Adapting quickly to her new role as Good Mama Bear, Gov Rell welcomed the mayors and first selectmen, members of the Connecticut Conference of Municipalities, and the Council of Small Towns, but quickly informed them that the estimated $200 million state budget surplus would be saved for a rainy day. The state’s rainy day fund has been completely exhausted in recent years as state leaders looked for remedies to their budget problems.

Using the state surplus to help smooth out the rocky fiscal terrain in the coming years is exactly what the governor should do, and the local leaders seemed to understand. They were just happy to get their foot in the door of the governor’s office. Like campaign reform advocates earlier in the month, they were amazed to suddenly have access to the governor’s office, which seemed reserved for political insiders, large contributors, and an assortment of yes-men during the Rowland administration.

Gov Rell is getting a lot of political mileage and good press out of making room at her conference table for those with opposing points of view. If this new openness in Hartford is to mean anything, however, the frank discussions will have to give way to serious negotiation and compromise —especially in the area of the state’s relationship to towns and cities.
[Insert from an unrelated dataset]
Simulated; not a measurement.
{"formula": "CdZnGe2P4", "space_group": "I-4", "property": "point defect", "of": {"defect": "O on P's site"}, "method": {"name": "HSE06 supercell at one k-point, with the atoms held where r²SCAN left them after a search in PBEsol, and corrected for its size", "program": "VASP 6.6.1, with our DFT code for the band gap and the permittivities, and pydefect 0.10.1 for the correction", "known_error": "Twenty donors' levels were 0.13 eV from measured ones on average, but the eight deeper than 0.1 eV were 0.3 off and the worst 1.2."}, "notes": ["Charges from +1 to −3 were calculated, in a supercell of 48 atoms whose images lie 10.4 Å apart. There, at one mean-value k-point, away from Γ, VASP relaxed 19 defect structures with PBEsol, and then, with r²SCAN, the best at each charge that the defect held. A relaxation stops, often at its first step in the second functional, once it is predicted to gain under 4 meV more in the first or 8 meV in the second, and that gain is counted. One that runs out of steps may have up to 50 meV left. The size correction (after Kumagai and Oba) uses a static permittivity of 12.8 to 12.9 by axis.", "Only the nearest neighbours are listed, so longer bonds may be left out.", "The remaining notes are on the crystal's structure and ground state.", "The gap in r²SCAN is typically 20 to 30% too narrow, by our tests."], "structure": {"cell": {"a": 5.594, "c": 10.817}, "sites": [["Cd", "2a", 0, 0, 0], ["Zn", "2c", 0, 0.5, 0.25], ["Ge", "2b", 0, 0, 0.5], ["Ge", "2d", 0, 0.5, 0.75], ["P", "8g", 0.2311, 0.2379, 0.6302]], "relaxed_in": "r²SCAN", "starting_structure": "a calculated one from the Open Quantum Materials Database"}, "values": {"host_band_gap_eV": 1.84, "stable_charges": [1, -1], "further_charges_may_be_stable": true, "transition_levels": [{"charges": "+1/-1", "above_valence_band_eV": 1.02, "below_conduction_band_eV": 0.83}]}, "ground_state": {"method": "r²SCAN", "program": "our DFT code", "energy_above_hull_meV_per_atom": 12, "magnetic_order": "none"}, "notes_on_the_results": {"notes": ["VASP then ran HSE06 on five of the defect's structures and on the perfect cell, with the atoms held. Those are the states that were stable in r²SCAN or might become so, and the hybrid hasn't tested any other charge. The valence-band top is the perfect cell's highest level, moved by r²SCAN's step from its k-point to the true top, and the gap of 1.8 eV is HSE06's by our DFT code.", "As the Fermi level rises through the gap, the defect's charge goes from +1 to −1. (+1/−1) lies 1.02 eV above the valence-band top and 0.83 eV below the conduction-band bottom. It takes more than one electron at once, but there the charge 0 lies 0.05 eV higher, so near that a negative U isn't shown.", "Counting from the valence-band top, the study from r²SCAN's energies, in the same gap, has (+1/0) at 0.91 eV; (0/−1) at 0.93 eV.", "At a charge of +1, it has 2 Ge at 1.93 Å and 1 Cd at 2.48 Å, where P had 2 Ge at 2.34 Å, 1 Zn at 2.39 Å and 1 Cd at 2.53 Å (of which 1 Zn is now 3.41 Å away), and lies 0.6 Å off the site. At a charge of −1, it has 1 Ge at 1.82 Å, 1 Zn at 2.01 Å and 1 Cd at 2.29 Å, where P had 2 Ge at 2.34 Å, 1 Zn at 2.39 Å and 1 Cd at 2.53 Å (of which 1 Ge is now 2.96 Å away), and lies 0.8 Å off the site."]}, "run_times": {"this_property": ["Our DFT code, r²SCAN single point (8 atoms, 4×4×4 k-mesh): 5 s on 4 vCPUs (Intel Xeon 6975P-C).", "Our DFT code, HSE06 single point with band energies (8 atoms, 5×5×5 k-mesh, bands at 2 k-points): 71 s on 16 vCPUs (AMD EPYC).", "Our DFT code, r²SCAN single point with band energies (8 atoms, 128 k-points, bands at 4 k-points): 6 s on 4 vCPUs (AMD EPYC).", "Our DFT code, r²SCAN DFPT Γ-point phonons, permittivity and Born charges with their ground state (8 atoms, 128 k-points, 9×9×9 k-mesh for the density and further k-points of its own for the field's response): 1.7 min on 16 vCPUs (AMD EPYC).", "pydefect, finite-size charge corrections, 24 runs: 2 to 3 s each on 4 vCPUs (AMD EPYC), summing to 58 s.", "Its runs, timed or not, include those on the perfect crystal, and the semilocal search for the defect's structures."]}}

Connecticut taxpayers pay more in property taxes that they do personal income tax or sales taxes. Local education expenditures account for between a half and two-thirds of all local government spending in Connecticut. Nationwide, states provide just over half of the revenues required by public schools, with towns, cities (and counties in many states), paying about 42 percent; in Connecticut those numbers are reversed. The latest figures from the National Center for Education Statistics (FY 2000) show that Connecticut’s local public education system is more reliant on the local property tax than all other states. Since 1990, the state’s share of local education costs has decreased from more than 45 percent to less than 40 percent in 2003.

Clearly Connecticut relies more on towns and cities to pay for basic educational services than other states. By relentlessly shifting more and more costs to municipalities by perennially underfunding state aid to schools, state leaders have found an indirect way to levy taxes — property taxes — for which they will not be held politically responsible. The governor and the legislature need to acknowledge their part in the growth of property taxes in Connecticut and not just meet with first selectmen and mayors, but meet their demands for serious property tax reform initiatives.

Tax reform is ultimately spending reform. By more closely monitoring what our governments spend (and borrow) and by demanding that they work together efficiently to take collective responsibility for essential services, we can, in the end, provide a little more honey in the pot for everyone.